Early space missions consisted of bespoke components communicating with facilities on Earth. Today this model has been updated with off-the-shelf components and reusable launch systems that lower mission cost into low-earth orbit. Extending this model to develop a sustainable off-earth economy requires bringing the concept of reconfigurable computing agents to deep space.
Mission Control Space Services (Mission Control) proposes a new distributed compute paradigm for space assets that uses low-power hardware and machine learning to provide secondary life stages to space components; creating a robust, versatile framework we call Federated Reconfigurable Infrastructure via Edge Devices in Space (FRIENDS).
Space mission lifecycles go from Phase A to E, after which assets are often abandoned. This open-loop process creates issues with high mission costs from single-use systems and worsens space debris. To steward our responsibilities in space we must update the mission concept to embrace lifecycles that re-purpose components.
Moving away from the single-use spacecraft and towards a mission-agnostic paradigm, software-defined systems can repurpose assets to accomplish new tasks. Compute systems with cognitive software can be repurposed in this way, especially when coupled with distributed learning approaches.

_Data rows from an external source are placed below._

Calculated properties

scandium iodide (ScI₃) (space group P3̄1m, No. 162) by PBE+D3(BJ) → incompressibility 13 GPa
alpha-quartz BeF2 (space group P3121), -0.75% biaxial strain in the (0001) plane by GGA-PBEsol → E(ε) − E(0) 0.636 meV per atom, mean in-plane stress σ_∥ (positive = tensile) -0.370 GPa
Li₂CuCl₃ (space group P3̄m1, No. 164) by GGA-PBEsol → unit cell dimension a 3.602 angstrom, c lattice constant 8.665 angstrom, density 3.134 g/cm³, nearest-neighbor distance averaged over all atoms 2.523 angstrom
LiAgS₂ (space group Pnnm, No. 58) by GGA-PBEsol → first-shell Ag bond distance (max.) 2.389 angstrom
rutile tin dioxide, (001) plane strained biaxially by +0.5% by GGA-PBEsol → electron band mass 0.16 m_e; vs measured: unstrained SnO2 (P42/mnm): electron mass 0.3 m_e (density-of-states)
Pr2V9Rh2Pd (space group Cmcm) by GGA-PBE → unit cell dimension a 12.81 angstrom, unit-cell edge length b 8.109 angstrom, c lattice constant 9.062 angstrom
VPt₂Se₆ (space group P3̄m1, No. 164) by r²SCAN+rVV10 (remark: doubtful: it includes the strain energy of another functional's geometry) → formation energy -0.56 eV per atom
WS3 (space group P-421m) by HSEsol → computed energy band gap 1.75 eV
scandium niobate (ScNbO₄) (space group P4̄m2, No. 115) by WC (remark: doubtful: it includes the strain energy of another functional's geometry) → formation energy -3.15 eV per atom
CdSnO2 (space group P4mm) by r²SCAN+rVV10 → volume per atom 17.2 Å³/atom
In6P3As2Sb (space group P1) by PBEsol+D3 → formation energy -0.15 eV per atom
GeSi₂O₆ (space group C2, No. 5), uniaxial [100] strain of -1.2% by PET-OMat-S (machine-learned potential) → E(ε) − E(0) 0.411 meV per atom, applied uniaxial stress (σ > 0 for tension) -0.818 GPa
Ta₂TiVO₈ (space group Imm2, No. 44) by revTPSS → near-Fermi-level density of states (DOS, window half-width ≈ 0.4 eV) 0.336 states/eV per atom, spin polarization near E_F 79.79 %, maximum local spin moment 2.021 μB
wurtzite gallium nitride (space group P6₃mc, No. 186), (0001) plane strained biaxially by +2% by GGA-PBE → hole effective mass (harmonic mean over directions) 0.336 m_e, E(ε) − E(0) 11.00 meV per atom, mean in-plane stress σ_∥ (positive = tensile) 7.348 GPa; vs measured: unstrained GaN (wurtzite, P63mc): hole mass 0.8 m_e
Sr2HfZrO6 (space group Pmm2), at 12 GPa by GGA-PBEsol → volume per atom 13.1 Å³/atom
ordered W₀.₅Mo₀.₅S₂, sheet, under an in-plane biaxial strain of -1% by GLLB-SC → hole effective mass (harmonic mean over directions) 0.482 m_e
thorium titanate (ThTi₂O₆) (space group C2/c, No. 15) by r²SCAN → average high-frequency dielectric constant 5.240, directionally averaged long-wavelength refractive index 2.289
ordered W₀.₅Mo₀.₅PBr (space group P6̄m2, No. 187) by PBE+D3(BJ) → near-Fermi-level density of states (DOS, window half-width ≈ 0.2 eV) 0.915 states/eV per atom
NiAs-type chromium monotelluride (space group P6₃/mmc, No. 194), shear strain of +1.5% between the [112̄0] and [0001] directions by GGA-PBEsol → near-Fermi-level density of states (DOS, window half-width ≈ 0.2 eV) 0.571 states/eV per atom, ⟨v_F⟩ 3.727 10⁵ m/s, spin polarization near E_F 41.13 %, maximum local spin moment 3.667 μB; vs measured: unstrained CrTe (NiAs type, P63/mmc): ordered moment 2.45 μB (for Cr)
GaAl₂As₃ (space group P3m1, No. 156) by GGA-PBE (remark: doubtful) → average high-frequency dielectric constant 11.21
Ba₃Lu₂S₆ (space group I4/mmm, No. 139) by PET-OMAD-S (machine-learned potential) → Voigt–Reuss–Hill shear modulus 13.60 GPa, VRH Young's modulus 37.37 GPa, elastic stiffness c11 74.75 GPa, elastic stiffness c12 50.75 GPa, elastic stiffness c13 30.06 GPa, elastic stiffness c33 75.54 GPa
GeSc₂SeTe₃ (space group Imm2, No. 44), (100) plane strained biaxially by +3% by GGA-PBE → first-shell Se bond distance (max.) 2.889 angstrom, ε_zz (z normal to the (100) plane) -0.668 %
Ba2NbSnO6 (space group P4/mmm) by LDA → formation energy -3.06 eV per atom
InGa2AlO6 (space group Cm) by GGA-PBEsol → volume per atom 11.4 Å³/atom
SnSeTe, sheet, at the lattice parameters of MoSeTe by optB88-vdW → lowest Γ-point phonon frequency excluding acoustic modes (imaginary reported as negative) 25.26 1/cm
HfVS₄, sheet, uniaxially strained in-plane by +1.6%, normal to a shortest lattice vector by GGA-PBEsol → electron work function 5.79 eV
Ti₂PdCoSi₄ (space group Pm, No. 6) by GGA-PBE → near-Fermi-level density of states (DOS, window half-width ≈ 0.2 eV) 0.370 states/eV per atom
ordered Sn₀.₂₅Ge₀.₂₅Si₀.₅O₂ (space group Pm, No. 6), (010) plane strained biaxially by -1% by HSE06@PBE → computed energy band gap 3.99 eV
SiO2 (space group P1) by AM05 → formation energy -2.69 eV per atom; vs measured: SiO2 (α): formation enthalpy -910.7 kJ/mol (single crystal, 298.15 K, calorimetry)
Sn2WCrS8, sheet, +4.5% biaxial strain in its plane by optB86b-vdW → spin polarization near E_F 1.23 %, maximum local spin moment 1.362 μB
Sr2NCl (space group R-3m) by GGA-PBEsol (remark: without LO-TO splitting) → top zone-centre optical mode 388 1/cm
ZrSiC₂ (space group P6₃mc, No. 186) by AM05 → volume per atom 13.2 Å³/atom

First-principles data

Compound; System; Theory; Remark; Result
Al(CH3)F(a) → Al(CH3)(a) + F(a) on the Rh(111) facet; -; harmonic transition-state theory on r2SCAN+rVV10//rev-vdW-DF2; "the same calculation in rev-vdW-DF2 missed its lab check on barriers; the slab's lower magnetic state isn't used"; "decadic logarithm of the forward rate coefficient in s⁻¹ at 200 °C -2.6; decadic logarithm of the forward rate coefficient in s⁻¹ at 300 °C 0.2; decadic logarithm of the forward rate coefficient in s⁻¹ at 400 °C 2.2; lg(k_rev/s⁻¹) at 300 °C, site-normalised, unit coverages 11.5"
reaction MoH(Cp)* → MoH* + (Cp)* on Mo(111); -; harmonic transition-state theory on RPBE//rev-vdW-DF2; -; "decadic logarithm of the forward rate coefficient in s⁻¹ at 200 °C -1.0; decadic logarithm of the forward rate coefficient in s⁻¹ at 300 °C 1.4; decadic logarithm of the forward rate coefficient in s⁻¹ at 400 °C 3.0; lg(k_rev/s⁻¹) at 300 °C, site-normalised, unit coverages 5.0"
CHNH2(a) → CHNH(a) + H(a) on the Ru(0001) facet; -; harmonic transition-state theory on optB88-vdW//rev-vdW-DF2; the same calculation in rev-vdW-DF2 missed its lab check on barriers; "decadic logarithm of the forward rate coefficient in s⁻¹ at 200 °C 3.4; decadic logarithm of the forward rate coefficient in s⁻¹ at 300 °C 5.2; decadic logarithm of the forward rate coefficient in s⁻¹ at 400 °C 6.4; lg(k_rev/s⁻¹) at 300 °C, site-normalised, unit coverages 0.3"
reaction Ru(dmbd)(CO)3* → Ru(dmbd)(CO)2* + CO* on Al-terminated RuAl(100); dmbd: 2,3-dimethylbutadiene; harmonic transition-state theory on rev-vdW-DF2; this method missed its lab check on barriers; "decadic logarithm of the forward rate coefficient in s⁻¹ at 200 °C 5.3; decadic logarithm of the forward rate coefficient in s⁻¹ at 300 °C 6.6; decadic logarithm of the forward rate coefficient in s⁻¹ at 400 °C 7.5; lg(k_rev/s⁻¹) at 300 °C, site-normalised, unit coverages -4.8; log10 γ at 300 °C, γ = reaction probability per gas-surface collision -2.0"
Ta(CH3)(NH2)Cl2* dissociation to Ta(CH3)(NH)Cl2* + H* over ε-TaN(10-11) with N termination; -; harmonic transition-state theory on optB88-vdW//rev-vdW-DF2; the same calculation in rev-vdW-DF2 missed its lab check on barriers; "decadic logarithm of the forward rate coefficient in s⁻¹ at 200 °C 2.9; decadic logarithm of the forward rate coefficient in s⁻¹ at 300 °C 4.7; decadic logarithm of the forward rate coefficient in s⁻¹ at 400 °C 5.9; lg(k_rev/s⁻¹) at 300 °C, site-normalised, unit coverages -8.1"
reaction AlH2(iPr-amd)* → AlH2* + iPr-amd* on Al-terminated θ-CuAl2(001); iPr-amd: N,N'-diisopropylacetamidinate; harmonic transition-state theory on r2SCAN+rVV10//rev-vdW-DF2; "the same calculation in rev-vdW-DF2 missed its lab check on barriers; the barrier may be too low, as DFT didn't follow the whole path; DFT didn't follow the whole path"; "decadic logarithm of the forward rate coefficient in s⁻¹ at 200 °C 2.3; decadic logarithm of the forward rate coefficient in s⁻¹ at 300 °C 4.4; decadic logarithm of the forward rate coefficient in s⁻¹ at 400 °C 5.9; lg(k_rev/s⁻¹) at 300 °C, site-normalised, unit coverages 5.9; log10 γ at 300 °C, γ = reaction probability per gas-surface collision 0.0"
CH3O(a) → HCHO(a) + H(a) on the W(110) facet; -; harmonic transition-state theory on r2SCAN+rVV10//rev-vdW-DF2; the same calculation in rev-vdW-DF2 missed its lab check on barriers; "decadic logarithm of the forward rate coefficient in s⁻¹ at 200 °C 5.0; decadic logarithm of the forward rate coefficient in s⁻¹ at 300 °C 6.3; decadic logarithm of the forward rate coefficient in s⁻¹ at 400 °C 7.3; lg(k_rev/s⁻¹) at 300 °C, site-normalised, unit coverages 0.3"
the reaction CHC* → CH* + C* on Si-terminated PtSi(011) (axes b < a < c); -; harmonic transition-state theory on RPBE//rev-vdW-DF2; "the surface itself rearranges; only an estimate, as no saddle converged"; "decadic logarithm of the forward rate coefficient in s⁻¹ at 200 °C -19.0; decadic logarithm of the forward rate coefficient in s⁻¹ at 300 °C -13.7; decadic logarithm of the forward rate coefficient in s⁻¹ at 400 °C -10.0; lg(k_rev/s⁻¹) at 300 °C, site-normalised, unit coverages 6.4"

Mission Control aims to demonstrate FRIENDS’ feasibility by retrofitting its rover platforms with deep learning software that turns each one into a node in a lunar network. Using low-power neural network implementations our models will be updated across the network using federated learning, foregoing large data transfers. As additional compute becomes available on the lunar cloud, such as the telemetry system on a lander, FRIENDS repurposes these assets to aid in other tasks. We will deploy the FRIENDS system in our analogue lunar environment to demonstrate its potential for reuse and reconfigurability in a new era of space-based Cognitive Cloud Compute.